1/5. I am a more evolved human who DNF’s books now, so it has been a long time since I finished something and was this mad about it. See, what happened was I started this while sick and injured and under a lot of stress, and quickly realized it’s bad, but I thought it was boring protagonist bad. Dumb Silicon Valley dude wank fantasies bad. But entertaining enough to create mild noise in my brain, and it sounded like more effort to get a new book, you know?

And then I read the last quarter and now I’m mad and I’m crawling out of my hole to tell you about it.

Let’s back up. This is a scifi technothriller about a boring software middle manager dude who gets told he is of cosmic importance by a new AI, sending him off on a journey through the multiverse and time to try and save the world. One of those scifi books where the author had a huge pile of things (magic as software exploits, occult horror AI, multiverses, Dyson Spheres, the Black Dahlia, etc. etc.), refused to discard a single one of them, and stitched them all together with an afterthought of a narrator who somehow got less and less interesting the more time we spent with him. Also, the sex in this book is seriously cringe.

But then I got to the part where – I’m not going to spoiler cut this. I’ll keep it to general situational vibes, but if you really don’t want to know, stop here. There’s a point where our loser protagonist ends up in a future where humans are so scared of AI that they have outlawed all progress and live in a weird, stunted leisure society. Their fear of AI is pretty legit considering there is a history of Ais committing genocide. But the whole point of the book is to sneer at this society and for our protag to think snidely about how they have a slave class of sub-intelligent robots, and he’s got to fix everything by allowing free and rampant AI development.

Which, like. I’m not one of those people who froths at the mouth about how AI kills kittens or whatever. But my dude. My man. What. The fuck. It’s the smugness about the slave labor that gets me. Like, excuse me? Slave labor is not an exclusive feature of stagnant societies. Exploitation is often the engine of progress! Including in the AI boom right the fuck now!

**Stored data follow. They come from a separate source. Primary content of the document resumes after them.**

Se 6.583 13.295 11.172
Se 9.865 13.252 11.174
Se -4.913 16.11 11.179
Se -1.639 16.13 11.159
Se 1.651 16.134 11.161
Se 4.943 16.134 11.172

A slab (FeSe72W35, net moment 2 μB), relaxed in HSE06:
108
Lattice="19.7233 0 0 -9.8616 17.0809 0 0 0 19" pbc="T T F"
Se 6.562 1.893 7.841
Se 9.862 1.893 7.839
Se 13.161 1.893 7.841
Se 0.001 1.998 7.841
Se 4.924 4.741 7.839
Se 8.215 4.734 7.841
Se 11.509 4.734 7.841
Se 14.799 4.741 7.839
Se -1.648 4.802 7.829
Se 1.648 4.802 7.829
Se -3.29 7.61 7.838
Se 0 7.622 7.838
Se 3.291 7.61 7.838
Se 6.571 7.58 7.838
Se 9.862 7.574 7.838
Se 13.152 7.58 7.838
Se -4.933 10.439 7.837
Se 4.933 10.438 7.836
Se 8.212 10.412 7.839
Se 11.511 10.412 7.839
Se -1.645 10.452 7.838
Se 1.645 10.452 7.838
Se 9.862 13.222 7.819
Se -6.577 13.273 7.828
Se -3.292 13.286 7.842
Se 0 13.293 7.838
Se 3.292 13.287 7.842
Se 6.576 13.273 7.828
Se -4.939 16.119 7.826
Se -1.65 16.134 7.843
Se 1.65 16.134 7.843
Se 4.939 16.119 7.827
Se 3.254 1.891 7.856
Se 16.47 1.89 7.856
Se -8.281 16.119 7.898
Se 8.279 16.118 7.896
Fe 0 0.023 9.5
W 9.861 0.001 9.502
W 4.919 2.843 9.501
W 8.214 2.836 9.501
W 11.509 2.836 9.502
W 14.805 2.843 9.502
W -1.633 2.93 9.501
W 1.634 2.932 9.501
W -3.291 5.717 9.501
W 0 5.731 9.502
W 3.292 5.717 9.501
W 6.569 5.685 9.501
W 9.862 5.681 9.501
W 13.155 5.685 9.501
W -4.935 8.544 9.501
W 4.935 8.545 9.501
W 8.216 8.519 9.5
W 11.508 8.519 9.5
W -1.646 8.559 9.501
W 1.646 8.559 9.501
W -6.572 11.38 9.5
W -3.292 11.388 9.501
W 0 11.399 9.501
W 3.292 11.388 9.501
W 6.571 11.38 9.5
W 9.862 11.351 9.5
W 8.243 14.145 9.5
W 11.48 14.146 9.5
W -4.941 14.234 9.501
W -1.645 14.235 9.502
W 1.645 14.235 9.502
W 4.941 14.234 9.501
W -6.567 17.044 9.501
W 6.567 17.043 9.501
W -3.305 17.076 9.502
W 3.305 17.076 9.502
Se 3.254 1.891 11.146
Se 16.47 1.89 11.146
Se -8.281 16.119 11.103
Se 8.281 16.117 11.104
Se 6.562 1.893 11.162
Se 9.862 1.893 11.164
Se 13.161 1.893 11.162
Se 0.001 1.998 11.161
Se 4.925 4.741 11.163
Se 8.215 4.734 11.161
Se 11.509 4.734 11.161
Se 14.799 4.741 11.163
Se -1.648 4.802 11.174
Se 1.649 4.802 11.175
Se -3.291 7.61 11.165
Se 0 7.622 11.166
Se 3.291 7.61 11.165
Se 6.572 7.581 11.163
Se 9.862 7.575 11.163
Se 13.152 7.581 11.163
Se -4.933 10.439 11.165
Se 4.933 10.439 11.165
Se 8.212 10.413 11.161
Se 11.511 10.413 11.161
Se -1.645 10.452 11.164
Se 1.645 10.452 11.164
Se 9.861 13.222 11.181
Se -6.577 13.273 11.173
Se -3.292 13.286 11.16
Se 0 13.293 11.165
Se 3.292 13.286 11.16
Se 6.577 13.273 11.173
Se -4.94 16.118 11.176
Se -1.65 16.134 11.16
Se 1.65 16.134 11.16
Se 4.94 16.118 11.176

A slab (FeSe72W35, net moment 4 μB), relaxed in HSE06:
108
Lattice="19.7233 0 0 -9.8616 17.0809 0 0 0 19" pbc="T T F"
Se 6.559 1.89 7.837
Se 9.854 1.894 7.837
Se 13.144 1.896 7.84
Se 4.918 4.734 7.84
Se 8.208 4.735 7.84
Se 11.5 4.738 7.84
Se -1.655 4.807 7.811
Se 1.639 4.788 7.826
Se 14.787 4.753 7.838
Se -3.292 7.608 7.837
Se 0.001 7.614 7.839
Se 3.29 7.604 7.837
Se 6.569 7.58 7.837
Se 9.857 7.578 7.838
Se 13.147 7.585 7.838
Se -4.925 10.431 7.835
Se -1.638 10.446 7.837
Se 1.649 10.448 7.837
Se 4.936 10.44 7.837
Se 8.214 10.419 7.842
Se 11.512 10.414 7.839
Se 9.87 13.233 7.824
Se -6.555 13.254 7.828
Se -3.278 13.277 7.838
Se 0.008 13.288 7.836
Se 3.299 13.287 7.844
Se 6.586 13.286 7.829
Se -8.201 16.069 7.845
Se -4.917 16.109 7.828
Se -1.641 16.128 7.84
Se 1.649 16.134 7.842
Se 4.93 16.119 7.809
Se 3.243 1.878 7.858
Se 16.438 1.909 7.854
Se -0.027 1.959 7.871
Se 8.297 16.161 7.928
W 9.862 0 9.5
W 4.913 2.832 9.499
W 8.207 2.836 9.5
W 11.497 2.839 9.5
W 1.619 2.921 9.499
W 14.781 2.857 9.5
W -1.681 2.965 9.499
W -3.292 5.716 9.501
W -0.007 5.717 9.5
W 3.283 5.709 9.499
W 6.563 5.684 9.5
W 9.854 5.683 9.501
W 13.145 5.692 9.501
W 4.934 8.543 9.5
W 8.213 8.522 9.501
W 11.503 8.522 9.501
W 14.789 8.542 9.501
W -1.645 8.555 9.501
W 1.648 8.555 9.5
W -6.563 11.368 9.501
W -3.283 11.382 9.501
W 0.006 11.394 9.501
W 3.295 11.386 9.5
W 6.573 11.389 9.5
W 9.867 11.358 9.501
W 11.511 14.142 9.499
W -4.922 14.22 9.5
W -1.636 14.23 9.5
W 1.648 14.235 9.5
W 4.949 14.245 9.5
W 8.247 14.159 9.501
Fe -9.706 16.971 9.498
W -6.558 17.02 9.5
W -3.291 17.074 9.499
W 3.304 17.075 9.5
W 6.507 17.073 9.499
Se 3.243 1.878 11.14
Se 16.439 1.909 11.145
Se -0.026 1.957 11.126
Se 8.3 16.16 11.068
Se 6.559 1.89 11.161
Se 9.853 1.894 11.163
Se 13.144 1.896 11.161
Se 4.917 4.734 11.159
Se 8.208 4.734 11.16
Se 11.499 4.738 11.161
Se -1.654 4.807 11.189
Se 1.64 4.787 11.173
Se 14.788 4.753 11.163
Se -3.291 7.608 11.164
Se 0.001 7.614 11.161
Se 3.29 7.604 11.163
Se 6.568 7.58 11.163
Se 9.857 7.578 11.163
Se 13.147 7.585 11.164
Se -4.925 10.432 11.166
Se -1.638 10.446 11.164
Se 1.649 10.448 11.164
Se 4.936 10.439 11.164
Se 8.213 10.419 11.159
Se 11.511 10.414 11.163
Se 9.871 13.234 11.176
Se -6.556 13.255 11.172
Se -3.278 13.277 11.162
Se 0.008 13.288 11.164
Se 3.298 13.287 11.156
Se 6.586 13.285 11.172
Se -8.199 16.071 11.155
Se -4.917 16.109 11.171
Se -1.641 16.128 11.16
Se 1.649 16.134 11.159
Se 4.931 16.12 11.191

A slab (FeSe72W35, net moment 6 μB), relaxed in HSE06:
108
Lattice="19.7233 0 0 -9.8616 17.0809 0 0 0 19" pbc="T T F"
Se 6.566 1.894 7.839
Se 9.855 1.898 7.837
Se 13.14 1.899 7.838
Se -0.028 1.987 7.848
Se 4.923 4.739 7.839
Se 8.211 4.741 7.839
Se 11.499 4.743 7.839
Se -1.658 4.81 7.812
Se 1.645 4.788 7.83
Se 14.784 4.754 7.837
Se -3.291 7.607 7.836
Se 0.001 7.612 7.838
Se 3.289 7.603 7.835
Se 6.571 7.585 7.837
Se 9.858 7.586 7.839
Se 13.145 7.589 7.836
Se -4.919 10.427 7.836
Se -1.636 10.442 7.834
Se 1.646 10.444 7.835
Se 4.93 10.435 7.837
Se 8.215 10.429 7.838
Se 11.51 10.426 7.837
Se -6.525 13.24 7.812
Se -3.268 13.275 7.838
Se 0.007 13.284 7.835
Se 3.286 13.284 7.842
Se 6.554 13.268 7.818
Se -8.155 16.062 7.848
Se -4.893 16.111 7.83
Se -1.632 16.128 7.835
Se 1.64 16.132 7.837
Se 4.906 16.122 7.818
Se 3.256 1.88 7.856
Se 16.431 1.905 7.855
Se 9.866 13.278 7.855
Se 8.22 16.133 7.888
W 9.862 0.001 9.5
Fe 0.154 0.089 9.5
W 4.918 2.839 9.5
W 8.211 2.843 9.5
W 11.496 2.845 9.5
W 1.624 2.916 9.5
W 14.777 2.858 9.5
W -1.688 2.967 9.5
W -3.294 5.717 9.5
W -0.008 5.718 9.5
W 3.289 5.711 9.5
W 6.567 5.689 9.5
W 9.855 5.69 9.5
W 13.143 5.697 9.5
W 4.932 8.539 9.5
W 8.212 8.533 9.5
W 11.506 8.533 9.5
W 14.79 8.539 9.5
W -1.645 8.553 9.5
W 1.648 8.553 9.5
W -6.557 11.369 9.5
W -3.277 11.379 9.5
W 0.005 11.39 9.5
W 3.287 11.384 9.5
W 6.568 11.384 9.5
W 9.864 11.368 9.5
W -8.135 14.135 9.5
W -4.913 14.215 9.5
W -1.63 14.231 9.5
W 1.641 14.235 9.5
W 4.934 14.236 9.5
W 8.167 14.172 9.5
W -6.524 17.029 9.5
W -3.271 17.073 9.5
W 3.282 17.077 9.5
W 6.495 17.067 9.5
Se 3.256 1.88 11.144
Se 16.431 1.905 11.145
Se 9.866 13.277 11.145
Se 8.22 16.133 11.112
Se 6.566 1.894 11.161
Se 9.855 1.898 11.163
Se 13.14 1.899 11.162
Se -0.029 1.987 11.152
Se 4.923 4.739 11.161
Se 8.211 4.741 11.161
Se 11.499 4.743 11.161
Se -1.658 4.81 11.188
Se 1.645 4.788 11.17
Se 14.784 4.754 11.163
Se -3.291 7.607 11.164
Se 0.001 7.612 11.162
Se 3.289 7.603 11.165
Se 6.571 7.585 11.163
Se 9.857 7.586 11.161
Se 13.145 7.589 11.164
Se -4.919 10.427 11.164
Se -1.636 10.442 11.166
Se 1.646 10.444 11.165
Se 4.93 10.435 11.163
Se 8.215 10.429 11.162
Se 11.51 10.426 11.163
Se -6.525 13.24 11.188
Se -3.268 13.275 11.162
Se 0.007 13.284 11.165
Se 3.286 13.284 11.158
Se 6.553 13.268 11.182
Se -8.155 16.062 11.151
Se -4.893 16.111 11.17
Se -1.632 16.128 11.165
Se 1.64 16.132 11.163
Se 4.906 16.122 11.182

And it’s not like he’s making a big intellectual stand here – the book isn’t even internally coherent enough for that. Our protagonist himself is literally exploited for labor at multiple points! By AIs!

Ugh. At least being this annoyed has cleared my sinuses.

Content notes: Torture, drugged sex, noncon

Date: 2026-04-01 03:39 am (UTC)
mific: (Default)
From: [personal profile] mific
another one to cheerfully avoid!

Date: 2026-04-01 03:33 pm (UTC)
superborb: (Default)
From: [personal profile] superborb
Is the idea that the sub-intelligent robots need to become intelligent AIs to rise up? And after his exposure to AIs, he thinks that the robots are exploited slaves instead of-- robots??? What.

Date: 2026-04-01 09:50 pm (UTC)
jesse_the_k: Text: "backbutton > wank / true story" with left arrow button (Back better than wank)
From: [personal profile] jesse_the_k

OK, it’s today that I learned why one says “it’s an ill wind that blows no good.“

Do you think the author understands what a dope the protagonist is? Or is it a Gary Stu-pid?